In North America alone, home video sale reached at least $130 million. The rental figures are not released as yet.
Though there are no additional attractions such as director's commentary or deleted scenes, the DVD and Blu-ray versions released on Earth Day are creating records in the home entertainment industry.
One of the key reasons why Avatar has grossed $2.7 billion worldwide is its repeat value. Though the DVD and Blu-ray versions can not replicate the experience in the theatres, still there is a lot of fun and thrills watching the film at home. The desire to see the film again at home in company of one's family and friends outweighs the prospects of waiting for an enhanced version of the film or the 3-D DVD that could materialise early next year.
The movie's producer and director James Cameron has said a special edition in November with additional footage and extras. A 3-D Blu-ray won't be available until 2011 while the studio holds out for 3D home video technology to become more prevalent and Blu-ray technology to match theatrical quality, wrote blogger Jeff Leins in News in Film.
Despite the on-going slump in the DVD and Blu-ray market for over two years, Avatar has sold 2.7 million Blu-ray discs in the US and Canada since hitting the stores on Thursday, according to 20th Century Fox which announced the figures Sunday evening.
It has sold more Blu-rays than any previous movie, out-beating the life-time record set by The Dark Knight, which 2.5 million Blu-rays since its debut 16 months ago, the Los Angles Times reported.
The movie has grossed $745 million in North America. If the DVD and Blu-ray sales and rentals could reach half of the film's box office, it will be considered a phenomenal feat in the current slump.
Fox also sold 4 million standard definition DVDs. The combined total makes Avatar the biggest DVD launch of the year, breaking a previous mark of 4 million Blu-ray and DVDs combined set by The Twilight Saga: The New Moon in early March in North America.

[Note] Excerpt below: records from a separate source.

* TlYTe2 in R-3m: ML-r2SCAN+rVV10 electron effective mass 0.64 electron masses
* Rb2Mn3Te4 in Ibam: ML-r2SCAN+rVV10 electron effective mass 3.8 electron masses
* S16H13O3 in P-1: ML-r2SCAN+rVV10 electron effective mass 7.3 electron masses
* CrSn3(AsO4)6 in R3: ML-r²SCAN electron effective mass 26.2 electron masses
* C23H24Cl2CdN5O2Ta in P1: ML-r2SCAN+rVV10 electron effective mass 11.9 electron masses
* AgGeH3C5O4 in P21: ML-r2SCAN+rVV10 electron effective mass 3.4 electron masses
* Ag2CdGeTe3Se in Cm: ML-HSE06 with spin-orbit coupling where it matters electron effective mass 0.100 electron masses
* AcRhUO6 in P312: ML-r²SCAN electron effective mass 23.3 electron masses
* CaMgSi2O6 in C2/c: ML-r²SCAN electron effective mass 0.46 electron masses
* VNi6As3Ru2O18 in C2/c: ML-r2SCAN+U electron effective mass 8.9 electron masses
* Ba5Al2Te8 in Cmce: ML-r2SCAN+rVV10 electron effective mass 0.70 electron masses
* Rb2CaH4 in I4/mmm: ML-r²SCAN electron effective mass 0.74 electron masses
Learned estimates of DFT results for known or invented materials

NbAuSi in I41/amd | ML-r²SCAN | cohesive energy: 5.19 eV/atom
Ca9NdTeAs3Se6 in Pc | ML-r2SCAN shifted to the HSE06 gap | refractive index at 589 nm (along c): 3.02
Mn2HfGe4O12 in P4/nbm | ML-r2SCAN+U | minimum lattice thermal conductivity: 1.41 W/(m K)
Zr3Nb3V9Co3O41 in P1 | ML-HSE06 | reflectance below the gap: 0.119
PrP5 in P21/m | ML-r²SCAN | strongest infrared line: 376 cm-1
Sc4BN5 in Ama2 | ML-r2SCAN with spin–orbit coupling | r2SCAN gap with the coupling: 0.50 eV
Ti2Nb3Ru in P63/mmc | ML-r²SCAN | highest plasma frequency: 3.23 eV
Sr(VO)2(PO4)2 in Fdd2, evaluated at temperature T = 300 K | ML-r2SCAN+U | four phonon percent of heat carrying phonons scattering: 7.0
BaAu2F8 in I422 | ML-r²SCAN | cohesive energy: 3.55 eV/atom
LaZnTe2 in P-421m | ML-r2SCAN+rVV10 | cohesive energy with spin-orbit coupling: 3.69 eV/atom
Pr3Hf2Zn7 in R-3m | ML-r²SCAN | universal anisotropy index: 0.221
Cd2GeSiAs4 in I-4, point defect C_As | ML-HSE06 (remark: further charges may be stable) | transition level below conduction band (0/-1): 1.00 eV
Ce2La8O15 in P2/c | ML-r2SCAN shifted to the HSE06 gap | efficiency of an ideal solar cell 0.5 μm thick by direct absorption: 7.9 %
Se20H18O in P-1 | ML-r2SCAN+rVV10 shifted to the HSE06 gap | onset of direct absorption at 10 per μm: 2.85 eV
Mn3Ni in I4/mmm | ML-r²SCAN | elastic constant (C66): 102.6 GPa
Ba2Ag4P3Ge in P-4m2 | ML-r²SCAN | permittivity at 633 nm (ε1): 3.1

Estimates, from a fitted model

Columns: ML-estimated band gap [electronvolts]; ML-estimated enthalpy of formation [eV/atom]; ML-estimated bulk modulus [GPa]; ML-estimated shear modulus [GPa]
MoTa12O33 (C2, monoclinic), 3.8 -2.94 170 71
TaNaO2, 2.3 -2.48 170 110
K3Ag9P4Se16, 2.0 -0.39 33 11
P21/m Li5GaS4, 3.9 -1.40 42 25
Co3S2MoO10, 2.7 -1.50 57 29
Mg3K3BAs3P, 1.7 -0.62 26 14
Mo3Na5CsO12, 4.5 -2.19 39 21
Sc4Ti3O12, 3.8 -3.61 180 90
CuI2, 1.5 -0.23 18 9
ErGeBO5, 5.7 -2.89 160 77
CsHSe, 3.7 -0.85 13 6.6
Y(CuS)3, 1.7 -1.05 78 34
DyCl3O9, 6.9 -0.72 30 14
Rb3PrCl5.76Br0.24, 6.0 -2.41 16 7.5
Gd4SnTe4O4, 0.65 -2.42 56 28
Li2CeN2, 2.0 -1.16 100 67
CdBaSiO4, 4.5 -2.77 90 36
Ca2MgMoO6, 2.7 -2.89 140 77
GeIr2PtO8, 1.2 -1.02 280 100
SbCl2, 3.2 -0.79 18 9
CdLiPS4, 3.3 -0.78 33 16
SnGa2Ag2Se6, 1.7 -0.50 36 17
Ge0.9Sn0.1Se2, 2.2 -0.34 20 13
CaLa1.88Co0.12Se4, 1.8 -2.20 62 28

The second film in the popular series, it has sold DVD and Blu-ray editions worth $200 million and may have a chance of coming close to its $290 million at the North American box-office gross when the rental incomes are added.
Released in a handful of countries in Europe on DVD and Blu-ray, Avatar could be setting records there too. In France, the four-day combined sale for the two versions could as high as 1.5 units over the four-day weekend.
The trade publication Variety reported last week that Fox was going to treat the DVD and Blu-ray release as an event. Normally, the home video versions are released on a Tuesday. But Fox decided to release the versions on Thursday, Variety pointed out, adding 'Fox is using the film's environmental themes to tie into the 40th anniversary of Earth Day with a tree-planting on the Fox lot (in Los Angeles) on Thursday, followed by the studio planting 1 million trees in 15 countries by the end of the year with the Earth Day Network.'
Although Cameron said he 'was actually kind of skeptical' of the plan to release Avatar on home video so early, Variety added, 'because it's still in some theatres, he was still drawn to the notion of releasing it on Earth Day -- not only because of the film's environmental themes but also because it sends the pic out several weeks ahead of tentpoles like Iron Man 2 that will kick off the summer and distract consumers.'
Though the Blu-ray version of Avatar costs about 25 percent more than the DVD -- many stores across America are selling it for about $22 -- it is worth buying. The images are sharper and naturally, the pleasure is greater.